## What to work on:
- a) Answer these from the recipe for whole roasted potatoes with birria glaze:
(i) What weight of small yellow potatoes does it list?
(ii) Which cheese can be crumbled on at the end?
(iii) What is the minimum time given for letting the potatoes steam-dry?
- b) Does the recipe for whole roasted potatoes with birria glaze agree with each statement below? Reply yes or no to each and quote the deciding words exactly.
(i) The inside of a small potato roasted this way turns light and fluffy.
(ii) The ingredients include one tablespoon of neutral oil.
(iii) The potatoes should be completely soft after boiling.

## Text section:
+ + + +
Meal Three: Whole Roasted Potatoes with Birria Glaze
This recipe came out of having small yellow potatoes sitting on the counter and not wanting to smash or slice them. The whole-potato approach demands patience but it repays it completely. You parboil them first until just tender, then let them steam-dry completely before coating them in a reduced birria glaze and roasting until the skins blister and char slightly at the edges.

The interior of a small potato roasted this way stays dense and creamy, almost like roasted garlic in texture, while the outside takes on this lacquered, slightly sticky quality from the birria reduction. The sugars in the sauce caramelise against the potato skin and create a layer of deep flavour that smashing or halving would scatter and lose. Goat cheese crumbled on at the end is optional but genuinely excellent, the tang cutting against the sweetness of the glaze.
Ingredients (serves 2 as a side, 1 as a main):
- 500g small yellow potatoes, similar in size
- 3 tbsp birria mother sauce
- 1 tbsp neutral oil
- Salt
- 3 green onion stalks, sliced thin
- Optional: 50g soft goat cheese
- Optional: flaky sea salt to finish
Instructions:
- Place the whole potatoes in a pot of cold salted water. Bring to a boil and cook until a skewer or fork passes through with just a little resistance, about 15 minutes depending on size. They should not be completely soft. Drain and spread on a wire rack or a clean towel. Let them steam-dry completely, at least 15 minutes. This step is not negotiable if you want good skin.
+ + + +
## Information:
Estimated by a model fitted to DFT

With estimated HSE06, we obtain for the Fe_i–V_Mo center in 2H-MoS2 a pair binding energy (positive means attraction) for (V_Mo–Fe_i)^• formed from V_Mo′ + Fe_i^•• of 2.19 eV.

Calculations on the O_i–Be_Si center in alpha-quartz SiO2 with ML-predicted HSE06 yield a pair binding energy (positive means attraction) for (Be_Si–O_i)′′′′ formed from Be_Si′′ + O_i′′ of -2.61 eV.

With ML-predicted HSE06, we obtain for a defect pair of a vanadium interstitial and a La dopant on a Ga site in monoclinic Ga2O3 a pair binding energy (positive means attraction) for (La_Ga–vanadium_i)^× formed from La_Ga^× + vanadium_i^× of 0.24 eV.

With ML-predicted HSE06, we obtain for the C_O–Ba_Zr center in monoclinic ZrO2 (space group P21/c, No. 14) (remark: shallow levels aren't counted) a (2-/4-) thermodynamic transition level above the valence band edge of 4.21 eV.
+ + + +
## Responses by task:
- a)
(i) 500g
(ii) Goat cheese
(iii) 15 minutes

- b)
(i) No: "stays dense and creamy"
(ii) Yes: "1 tbsp neutral oil"
(iii) No: "They should not be completely soft."